Apart from that, this is a most useful report.
Access to acceptable livelihood and freedom to choose one’s route in life is a human right confirmed in most if not all constitutions in the so-called democratic societies. Governments, however, have outsourced their responsibility of securing every citizen’s access to their rights to employers, big and small, the big ones use their power to manipulate ´their´employees but the smaller ones can’t afford the slightest bumps on the goal-reaching road. Employees accept that their lifeline is anchored to insecurity and absence of power to run their own lives independently, and Unions see this slavery system Master/slave as a natural unavoidable phenomenon. Governments have to fulfil their mandatory obligation of security for all, UBI, Terms of payment will be the quickest and cheapest way towards everybody’s freedom to choose resulting in self-financing the eradication of poverty as we know it.
I haven’t read the report, however I have done a quick search through it. It does not once mention the concept of Solar Dividends as a means for funding UBI as outlined in the book ‘Solar Dividends’ by Robert Stayton. This book was reviewed in the pages of BIEN late 2019. It occurs as a missing that the World Bank report ‘Exploring Universal Basic Income’ does not know of this really great idea.

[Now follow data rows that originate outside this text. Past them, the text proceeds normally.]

Simulation summary

We ran PBEsol on neutral antisite Cu on the Se sublattice in MoCu3Se4 in P-43m (32-atom host supercell, chemical potentials taken from the elemental phases) and found that its ΔEf is 2.87 eV.
We ran HSE06 on the (100) surface of BaRu2O6 in Pbam (6.0 Å film) (remark: doubtful: it includes the strain energy of another functional's geometry) and found that its surface energy σ is 0.62 J m-2.
When a Ti dopant on a Ta site (site 2 of 7) in Ta15Nb in Cmmm (1 in every 45 substituted) is calculated with optB88-vdW (remark: doubtful: it includes the strain energy of another functional's geometry), the ΔE_sub is 0.16 eV.
We ran PBEsol on the (101) surface of Zr2Ge in I4/mcm (6.2 Å film) and found that its surface energy σ is 2.06 J m-2.
We ran r2SCAN+rVV10+SOC on a neutral Hf-site vacancy (next to 2 C and 4 N) in Hf2Nb2CN3 in P4/mmm (periodic cell with 32 atoms) and found that its density of states within about 0.4 eV of the Fermi energy is 0.285 states/eV per atom.
When the (110) surface of CaZn2Al2 in P4/nmm (6.2 Å film) is calculated with r2SCAN, the surface energy σ is 1.11 J m-2.
When Nb2WSi6 in C222 is calculated with PET-OMAD-S (machine-learned potential), the bulk modulus B is 179 GPa.
We ran PBEsol on a neutral Ga-site vacancy (site 1 of 2) in MnGa2S3Te in P1 (periodic cell with 35 atoms) and found that its total spin moment per cell is 24 μ_B and its maximum local spin moment is 4.108 μ_B.
We ran PBEsol on a neutral Ag-site vacancy (site 1 of 3) in Ag3In in C2/m (32-site supercell, μ_In at the In-rich limit) and found that its ΔEf is 0.63 eV.
We ran PBEsol on a neutral Ge-site vacancy (site 1 of 3) in ZrNbNi2Ge4 in P4mm (periodic cell with 32 atoms) and found that its density of states within about 0.4 eV of the Fermi energy is 0.662 states/eV per atom, its total spin moment per cell is 0.000 μ_B and its maximum local spin moment is 0.000 μ_B.
When In3GaAl2N4P2 in C2 is calculated with mBEEF, the density of states within about 0.4 eV of the Fermi energy is 0.062 states/eV per atom.
We ran PBEsol on Ta5WMo6 in Immm and found that its enthalpy of formation is -0.18 eV atom⁻¹.
We ran DD-RSH-CAM on P substituting for O (site 3 of 3) in Ba4AgAuO6 in Cmcm (1 in 12) and found that its calculated energy separation between the highest filled and lowest empty states is 0.000 eV.
When KNaO in Cmmm is calculated with MACE-MPA-0 (machine-learned potential), the formation energy referenced to the P42/mnm phases of K2O and Na2O is 14.57 meV per atom.
When La3Au2Si4 in C2/m is calculated with PET-MAD-S 1.6 (machine-learned potential), the atomic volume is 22.8 A^3/atom.
When Hf2SnS4Se2 in Cm is calculated with WC (remark: doubtful: it includes the strain energy of another functional's geometry), the enthalpy of formation is -1.11 eV atom⁻¹.
We ran r2SCAN on a neutral Al-site vacancy in Ag4Al3 in R3 (periodic cell with 28 atoms) and found that its average outward movement of the atoms coordinating the defect site is -0.029 angstrom and its max. displacement of host atoms is 0.111 angstrom.
We ran r2SCAN+SOC on a neutral Ag-on-Au antisite (10-fold site) in Au7Ag2In2 in C2/m (33-atom cell, from the pure elements) (remark: doubtful: it includes the strain energy of another functional's geometry) and found that its ΔEf is 0.28 eV.
When Zr4Rh3Co in Pm is calculated with PBEsol, the density of states within about 0.4 eV of the Fermi energy is 0.661 states/eV per atom.
We ran HSE06 on the (100) surface of GaB4As5 in Imm2 (5.2 Å film) and found that its calculated energy band gap is 0.33 eV.
When Sr2Ca2S3O in Imm2 is calculated with r2SCAN, the enthalpy of formation is -2.49 eV atom⁻¹.
When an As dopant on a Ge site in Ru4GeSi3 in P4/mmm (1 in every 4 substituted) is calculated with PET-OMAD-S (machine-learned potential), the ΔE_sub is 0.84 eV.
We ran r2SCAN on the (100) surface of Co3Ni in I4/mmm (5.2 Å film) and found that its density of states within about 0.2 eV of the Fermi energy is 0.836 states/eV per atom, its DOS spin polarization near EF is -61.38 % and its maximum local spin moment is 2.096 μ_B.
When the (10-10) surface plane of Cs2BiF6 in P-3m1 (11.2 Å thick) is calculated with HSE06, the calculated energy band gap is 0.00 eV.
Ag3GeSe2S2 (C2) / r2SCAN meta-GGA / largest phonon frequency in the Brillouin zone 355 cm-1 / average phonon frequency ⟨ω⟩ 147 cm-1 / Debye temperature Θ_D based on the mean phonon frequency ⟨ω⟩ 282 K / largest gap in the phonon spectrum 81 cm-1 / zero-point vibrational energy (ZPVE) 27.4 meV per atom / c_v at 298 K 0.305 kJ/(kg K)
NbOCl3 (P-421m) / r2SCAN+rVV10 / largest phonon frequency in the Brillouin zone 941 cm-1 / frequency of the uppermost LO branch as q → 0 869 cm-1 / average phonon frequency ⟨ω⟩ 240 cm-1 / Debye temperature Θ_D based on the mean phonon frequency ⟨ω⟩ 461 K / largest gap in the phonon spectrum 200 cm-1 / zero-point vibrational energy (ZPVE) 44.7 meV per atom
LaNi2B2C (I4/mmm) / r2SCAN meta-GGA / largest phonon frequency in the Brillouin zone 1262 cm-1 / average phonon frequency ⟨ω⟩ 360 cm-1 / Debye temperature Θ_D based on the mean phonon frequency ⟨ω⟩ 691 K / largest gap in the phonon spectrum 406 cm-1 / zero-point vibrational energy (ZPVE) 66.9 meV per atom / c_v at 298 K 0.399 kJ/(kg K) [experiment: Debye temperature = 495 K (calorimetric, specific heat)]
CeBr3 (P63/m) / r2SCAN+U / largest phonon frequency in the Brillouin zone 174 cm-1 / frequency of the uppermost LO branch as q → 0 174 cm-1 / average phonon frequency ⟨ω⟩ 105 cm-1 / Debye temperature Θ_D based on the mean phonon frequency ⟨ω⟩ 202 K / largest gap in the phonon spectrum 0 cm-1 / zero-point vibrational energy (ZPVE) 19.6 meV per atom
wurtz-stannite Cu2CdSnS4 / r2SCAN meta-GGA / largest phonon frequency in the Brillouin zone 359 cm-1 / frequency of the uppermost LO branch as q → 0 359 cm-1 / average phonon frequency ⟨ω⟩ 186 cm-1 / Debye temperature Θ_D based on the mean phonon frequency ⟨ω⟩ 356 K / largest gap in the phonon spectrum 79 cm-1 / zero-point vibrational energy (ZPVE) 34.5 meV per atom
Ag2CuTaS4 (Pmn21) / r2SCAN meta-GGA / largest phonon frequency in the Brillouin zone 431 cm-1 / frequency of the uppermost LO branch as q → 0 431 cm-1 / average phonon frequency ⟨ω⟩ 178 cm-1 / Debye temperature Θ_D based on the mean phonon frequency ⟨ω⟩ 342 K / largest gap in the phonon spectrum 109 cm-1 / zero-point vibrational energy (ZPVE) 33.1 meV per atom
K2HI (Pnma) / r2SCAN+rVV10 / largest phonon frequency in the Brillouin zone 743 cm-1 / frequency of the uppermost LO branch as q → 0 743 cm-1 / average phonon frequency ⟨ω⟩ 220 cm-1 / Debye temperature Θ_D based on the mean phonon frequency ⟨ω⟩ 422 K / largest gap in the phonon spectrum 396 cm-1 / zero-point vibrational energy (ZPVE) 40.9 meV per atom
Li2Ag3PuO6 (C2/m) / r2SCAN meta-GGA / largest phonon frequency in the Brillouin zone 684 cm-1 / frequency of the uppermost LO branch as q → 0 678 cm-1 / average phonon frequency ⟨ω⟩ 295 cm-1 / Debye temperature Θ_D based on the mean phonon frequency ⟨ω⟩ 566 K / largest gap in the phonon spectrum 23 cm-1 / zero-point vibrational energy (ZPVE) 54.8 meV per atom
MoRu3 (Pmm2) / r2SCAN meta-GGA / largest phonon frequency in the Brillouin zone 267 cm-1 / average phonon frequency ⟨ω⟩ 180 cm-1 / Debye temperature Θ_D based on the mean phonon frequency ⟨ω⟩ 346 K / largest gap in the phonon spectrum 0 cm-1 / zero-point vibrational energy (ZPVE) 33.5 meV per atom / c_v at 298 K 0.234 kJ/(kg K)
tongbaite (Cr3C2) / r2SCAN meta-GGA / largest phonon frequency in the Brillouin zone 732 cm-1 / average phonon frequency ⟨ω⟩ 379 cm-1 / Debye temperature Θ_D based on the mean phonon frequency ⟨ω⟩ 728 K / largest gap in the phonon spectrum 19 cm-1 / zero-point vibrational energy (ZPVE) 70.5 meV per atom / c_v at 298 K 0.520 kJ/(kg K)
SrIrV2O8 (P-3m1) / r2SCAN meta-GGA (remark: has imaginary modes; may be too low, without LO-TO splitting) / largest phonon frequency in the Brillouin zone 965 cm-1
Ni2Co3O8 (P-1) / r2SCAN+U (remark: may be too low, without LO-TO splitting) / largest phonon frequency in the Brillouin zone 710 cm-1
Mg2TaMoO6 (R3) / r2SCAN+U / largest phonon frequency in the Brillouin zone 793 cm-1 / frequency of the uppermost LO branch as q → 0 788 cm-1 / average phonon frequency ⟨ω⟩ 376 cm-1 / Debye temperature Θ_D based on the mean phonon frequency ⟨ω⟩ 721 K / largest gap in the phonon spectrum 98 cm-1 / zero-point vibrational energy (ZPVE) 69.9 meV per atom
CuRuTeO6 (C2/c) / r2SCAN meta-GGA (remark: may be too low, without LO-TO splitting) / largest phonon frequency in the Brillouin zone 653 cm-1
Bi2Te3 (P-3m1) / r2SCAN+rVV10 / largest phonon frequency in the Brillouin zone 148 cm-1 / average phonon frequency ⟨ω⟩ 81 cm-1 / Debye temperature Θ_D based on the mean phonon frequency ⟨ω⟩ 156 K / largest gap in the phonon spectrum 0 cm-1 / zero-point vibrational energy (ZPVE) 15.1 meV per atom / c_v at 298 K 0.153 kJ/(kg K) [experiment: Bi2Te3 (R-3m): Debye temperature = 155 K (calorimetric, near 0 K, from T^3 law)]
TlYTe2 (R-3m) / r2SCAN+rVV10 / largest phonon frequency in the Brillouin zone 195 cm-1 / frequency of the uppermost LO branch as q → 0 195 cm-1 / average phonon frequency ⟨ω⟩ 90 cm-1 / Debye temperature Θ_D based on the mean phonon frequency ⟨ω⟩ 172 K / largest gap in the phonon spectrum 0 cm-1 / zero-point vibrational energy (ZPVE) 16.7 meV per atom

Your book on UBI contains several incorrect or misleading descriptions about the Manitoba Basic Income (Mincome) experiment; an experiment which I directed on behalf of both the Governments of Manitoba and Canada, 1972-1977. Should this inaccuracy be of concern to you, I would be pleased to provide details. Ron Hikel
Universal Basic Income has to be set at a level which causes a redistribution of wealth if social justice is one of the aims.
This in turn implies that it has to be combined with change in taxation to tax wealth.
Otherwise it is merely a survival dole.
“The only caveat is that chapter 4 assumes that a UBI would replace existing social assistance provision”
For me it is not a caveat. This replacing will make life simpler and better.
Simplicity is not a goal in and of itself, the goal of a basic income should be to make the lives of everyone better not to meet some simplicity target.
For instance, if a certain subset of society has a mental illness that makes it so they cannot live alone or conduct economic transactions, merely handing out a basic income will not help them. They are not a majority but eliminating the safety nets of these people would effectively be killing them.
With that said, there are plenty of opportunities to cut back money in situations where money is being allocated to achieve a specific goal that any rational individual would want to achieve anyway. Like food stamps. In these cases an individual has the necessary resources, and motivation to allocate their basic income to achieve the same goal.
The universal basic income changes the current procedure for the redistribution of state budget revenues and the payment of social benefits. In this way, it changes the existing traditional social policy and pursues the main goals:
1. Guarantee social security for all according to income;
2. Minimize the risk of poverty, inequality and exclusion;
3. Effective management of public finances and the entire financial sector;
4. To promote systemic transformations and innovation in the system of education, health, culture taking into account the modern needs of society.
Universal basic income is therefore a new paradigm for current social policy, bringing together the public and private sectors, public finances, the financial sector, fiscal and monetary policy and its instruments, with the common goal of public and national well-being.